THE MEANING OF “POPULAR”_LECTURES ON THE HARVARD CLASSICS

THE MEANING OF “POPULAR”

The term “popular” is here employed, of course, in a technical meaning, and does not have reference to vogue or popularity, in the ordinary sense. Popular works, in the stricter definition of the term, are anonymous and are held to be the product of many successive authors. They commonly pass through a long period of oral transmission before being committed to writing, and they are consequently cast in a conventional or traditional, rather than an individual, style and form. The exact nature and extent of popular composition is a matter of dispute. In the case of ballad poetry, with its dancing, singing throng, the process of communal authorship can sometimes be actually observed; but in the case of the prose tales no such opportunity exists for collective composition. Still even there the changes and additions introduced by successive narrators make of a story a common product, for which no single author is responsible. Popular works in both prose and verse show various stages of artistry; and just as in the Anglo-Saxon epic of “Beowulf,”〖Harvard Classics, xlix, 5ff.〗 there is evidence of the hand of a single poet of high order, so in the “Arabian Nights,”〖H. C., xvi, 15ff.〗 for example, one may suspect that the style and structure were largely molded by a single writer, or group of writers, of skill and literary training.
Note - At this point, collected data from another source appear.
Computed values

rhombohedral NiAl5 (R-3c, No. 167) by MACE-MPA-0 (machine-learned potential) -> Hill shear modulus 20.42 GPa, aggregate Young's modulus Y (VRH) 57.21 GPa, elastic tensor component C11 135.7 GPa, elastic tensor component C12 83.73 GPa, elastic tensor component C13 80.67 GPa, elastic tensor component C33 110.6 GPa
wurtzite ZnS (P63mc) by PET-MAD-S 1.6 (machine-learned potential) -> Hill shear modulus 33.11 GPa, aggregate Young's modulus Y (VRH) 86.66 GPa, elastic tensor component C11 122.1 GPa, elastic tensor component C12 56.36 GPa, elastic tensor component C13 45.05 GPa, elastic tensor component C33 142.5 GPa; vs measured: shear modulus 33.3 GPa (single crystal), Young's modulus 87.3 GPa (single crystal), C11 122 GPa (single crystal, ultrasonic), C12 66.3 GPa, C13 50.9 GPa, C33 140.8 GPa
cubic TiCrC2 (Fd-3m, No. 227) by SevenNet-0 (machine-learned potential) -> Hill shear modulus 105.5 GPa, aggregate Young's modulus Y (VRH) 280.1 GPa, frequency of the highest optical mode at Γ in the computed cell 762.7 cm⁻¹, energy relative to the R-3m ordering 5.168 meV atom⁻¹, ν_VRH 0.327, polycrystalline P-wave velocity 8.581 km/s
ilmenite-type MgGeO3 (R-3) by PBE -> Hill shear modulus 92.21 GPa, aggregate Young's modulus Y (VRH) 232.9 GPa, elastic tensor component C11 333.9 GPa, elastic tensor component C12 127.5 GPa, elastic tensor component C13 73.12 GPa
rhombohedral InGaS3 (R-3, No. 148) by MACE-MPA-0 (machine-learned potential) -> Hill shear modulus 21.44 GPa, aggregate Young's modulus Y (VRH) 59.00 GPa, elastic tensor component C11 120.6 GPa, elastic tensor component C12 76.29 GPa, elastic tensor component C13 48.84 GPa, elastic tensor component C33 124.8 GPa
cubic lead metastannate (Pm-3m, No. 221), at the lattice parameters of PbTiO3 by PET-OMat-S (machine-learned potential) -> Hill shear modulus 108.3 GPa, aggregate Young's modulus Y (VRH) 283.1 GPa, elastic tensor component C11 430.2 GPa, elastic tensor component C12 151.6 GPa, elastic tensor component C44 91.48 GPa
rhombohedral PbLaFe2O6 (R32, No. 155) by PET-OMat-S (machine-learned potential) -> Hill shear modulus 63.71 GPa, aggregate Young's modulus Y (VRH) 165.4 GPa, elastic tensor component C11 244.4 GPa, elastic tensor component C12 118.1 GPa, elastic tensor component C13 75.64 GPa, elastic tensor component C33 213.8 GPa
cubic Ti4C3N (Pm-3m, No. 221) by MACE-MPA-0 (machine-learned potential) -> Hill shear modulus 209.8 GPa, aggregate Young's modulus Y (VRH) 506.9 GPa, elastic tensor component C11 610.6 GPa, elastic tensor component C12 128.7 GPa, elastic tensor component C44 191.3 GPa
cubic ScAl2 (Fd-3m, No. 227), at the lattice parameters of ErAl2 by PBEsol -> Hill shear modulus 52.38 GPa, aggregate Young's modulus Y (VRH) 121.3 GPa, elastic tensor component C11 137.8 GPa, elastic tensor component C12 19.91 GPa, elastic tensor component C44 48.40 GPa, ν_VRH 0.158
monoclinic FeCo2PtB4 (Pm, No. 6) by PET-OMat-S (machine-learned potential) -> Hill shear modulus 108.0 GPa, aggregate Young's modulus Y (VRH) 287.5 GPa
ZrMo2IrSi4 (Pm) by PET-OMat-S (machine-learned potential) -> Hill shear modulus 72.92 GPa, aggregate Young's modulus Y (VRH) 193.2 GPa, ν_VRH 0.325, polycrystalline P-wave velocity 5.876 km/s, polycrystalline transverse sound velocity 2.994 km/s, θD from the mean sound velocity 405.0 K
LaYTa2O8 (C2) by SevenNet-0 (machine-learned potential) -> Hill shear modulus 55.65 GPa, aggregate Young's modulus Y (VRH) 146.5 GPa
TiSiO4 (F-43m), on the lattice of GeSiO4 by AM05 -> Hill shear modulus 17.66 GPa, aggregate Young's modulus Y (VRH) 50.94 GPa, elastic tensor component C11 161.8 GPa, elastic tensor component C12 140.8 GPa, elastic tensor component C44 25.07 GPa
monoclinic silicon (C2/m, No. 12) by PBE -> Hill shear modulus 53.66 GPa, aggregate Young's modulus Y (VRH) 131.8 GPa, ν_VRH 0.228, empirically predicted hardness HV 8.103 GPa, polycrystalline P-wave velocity 8.343 km/s; vs measured: Si (Fd-3m): shear modulus 66.2 GPa, Young's modulus 163 GPa, Poisson's ratio 0.28 (298 K), Vickers hardness 11.7 GPa (175 g load), longitudinal speed of sound 9 km/s (293 K)
monoclinic Mg2CdZnO4 (Pm, No. 6) by r2SCAN -> Hill shear modulus 37.73 GPa, aggregate Young's modulus Y (VRH) 102.7 GPa, ν_VRH 0.361, polycrystalline P-wave velocity 6.083 km/s, polycrystalline transverse sound velocity 2.835 km/s
LuTaO4 (I-4m2) by MACE-MPA-0+D3(BJ) (machine-learned potential) -> Hill shear modulus 49.32 GPa, aggregate Young's modulus Y (VRH) 135.2 GPa, elastic tensor component C11 344.3 GPa, elastic tensor component C12 97.07 GPa, elastic tensor component C13 128.7 GPa, elastic tensor component C33 208.9 GPa
Sn2GeSi5 (P3m1) by SevenNet-l3i5 (machine-learned potential) -> Hill shear modulus 29.65 GPa, aggregate Young's modulus Y (VRH) 76.00 GPa, elastic tensor component C11 99.03 GPa, elastic tensor component C12 39.80 GPa, elastic tensor component C13 33.20 GPa, elastic tensor component C33 112.2 GPa
CoPtNi6Si4 (Pm) by MACE-MPA-0 (machine-learned potential) -> Hill shear modulus 62.96 GPa, aggregate Young's modulus Y (VRH) 169.7 GPa
orthorhombic Zr2VPd3Si3 (Amm2, No. 38) by PET-OMat-S (machine-learned potential) -> Hill shear modulus 70.04 GPa, aggregate Young's modulus Y (VRH) 183.1 GPa
monoclinic In4AlPAs4 (Cm, No. 8) by PET-OMAD-S (machine-learned potential) -> Hill shear modulus 27.00 GPa, aggregate Young's modulus Y (VRH) 70.15 GPa, ν_VRH 0.299, empirically predicted hardness HV 4.078 GPa, polycrystalline P-wave velocity 4.284 km/s, polycrystalline transverse sound velocity 2.294 km/s
β-InSe (P63/mmc) by LDA -> Hill shear modulus 14.58 GPa, aggregate Young's modulus Y (VRH) 37.45 GPa, elastic tensor component C11 70.80 GPa, elastic tensor component C12 23.65 GPa, elastic tensor component C13 13.10 GPa
B2 TiCo by MACE-MPA-0 (machine-learned potential) -> Hill shear modulus 41.60 GPa, aggregate Young's modulus Y (VRH) 115.0 GPa, elastic tensor component C11 199.3 GPa, elastic tensor component C12 144.3 GPa, elastic tensor component C44 54.88 GPa; vs measured: shear modulus 54 GPa, Young's modulus 143 GPa, C11 203 GPa (rectangular parallelepiped resonance), C12 129 GPa (rectangular parallelepiped resonance), C44 68 GPa (rectangular parallelepiped resonance)
orthorhombic barium titanium selenide (Amm2, No. 38) by SevenNet-l3i5 (machine-learned potential) -> Hill shear modulus 14.71 GPa, aggregate Young's modulus Y (VRH) 40.25 GPa
orthorhombic Zr2CO (Imma, No. 74) by SevenNet-0 (machine-learned potential) -> Hill shear modulus 84.80 GPa, aggregate Young's modulus Y (VRH) 225.5 GPa, frequency of the highest optical mode at Γ in the computed cell 550.0 cm⁻¹, energy relative to the R-3m ordering 53.28 meV atom⁻¹
tetragonal MgAg2SiS4 (I-4, No. 82) by SevenNet-0 (machine-learned potential) -> Hill shear modulus 13.60 GPa, aggregate Young's modulus Y (VRH) 37.47 GPa, elastic tensor component C11 67.26 GPa, elastic tensor component C12 46.34 GPa, elastic tensor component C13 44.45 GPa, elastic tensor component C33 58.41 GPa
cubic perovskite cesium copper trichloride by PET-OMat-S (machine-learned potential) -> Hill shear modulus 18.39 GPa, aggregate Young's modulus Y (VRH) 47.20 GPa, elastic tensor component C11 54.01 GPa, elastic tensor component C12 27.37 GPa, elastic tensor component C44 22.83 GPa, ν_VRH 0.283
CoRuNi2Ge4 (Pm) by MACE-MPA-0 (machine-learned potential) -> Hill shear modulus 58.99 GPa, aggregate Young's modulus Y (VRH) 154.8 GPa, ν_VRH 0.312, polycrystalline P-wave velocity 5.069 km/s, polycrystalline transverse sound velocity 2.651 km/s, θD from the mean sound velocity 366.0 K
wurtzite SiGe (P63mc, No. 186) by Tersoff (force field) -> Hill shear modulus 56.95 GPa, aggregate Young's modulus Y (VRH) 140.1 GPa, elastic tensor component C11 166.6 GPa, elastic tensor component C12 52.45 GPa, elastic tensor component C13 39.88 GPa, elastic tensor component C33 179.2 GPa
CdMg3O4 (Pm) by CHGNet 0.3.0 (machine-learned potential) -> Hill shear modulus 26.86 GPa, aggregate Young's modulus Y (VRH) 73.98 GPa, ν_VRH 0.377, polycrystalline P-wave velocity 5.948 km/s, polycrystalline transverse sound velocity 2.643 km/s, θD from the mean sound velocity 373.3 K
monoclinic Hf3ZrS6Se2 (Cm, No. 8) by MACE-MPA-0+D3(BJ) (machine-learned potential) -> Hill shear modulus 25.28 GPa, aggregate Young's modulus Y (VRH) 62.36 GPa
NiTiF6 (Fm-3m) by PET-OMat-S (machine-learned potential) -> Hill shear modulus 38.23 GPa, aggregate Young's modulus Y (VRH) 100.3 GPa, elastic tensor component C11 202.5 GPa, elastic tensor component C12 32.26 GPa, elastic tensor component C44 20.87 GPa
zinc-blende AlAs (F-43m) by r2SCAN -> Hill shear modulus 44.80 GPa, aggregate Young's modulus Y (VRH) 112.4 GPa, elastic tensor component C11 117.0 GPa, elastic tensor component C12 56.06 GPa, elastic tensor component C44 57.97 GPa; vs measured: shear modulus 44 GPa, Young's modulus 116 GPa, C11 120.5 GPa (cubic, 298 K), C12 57.5 GPa (zincblende), C44 59.5 GPa (zinc blende, 300 K)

There are many mooted questions as to the history of the whole type, or as to the exact nature of particular works, but there can be no doubt of the existence of a great body of literature which is in a real sense public property—popular somehow in origin and transmission, and thereby determined in its character. Both the verse and the prose of this popular sort are well represented in The Harvard Classics, the former by the traditional ballads and the latter by the works enumerated above.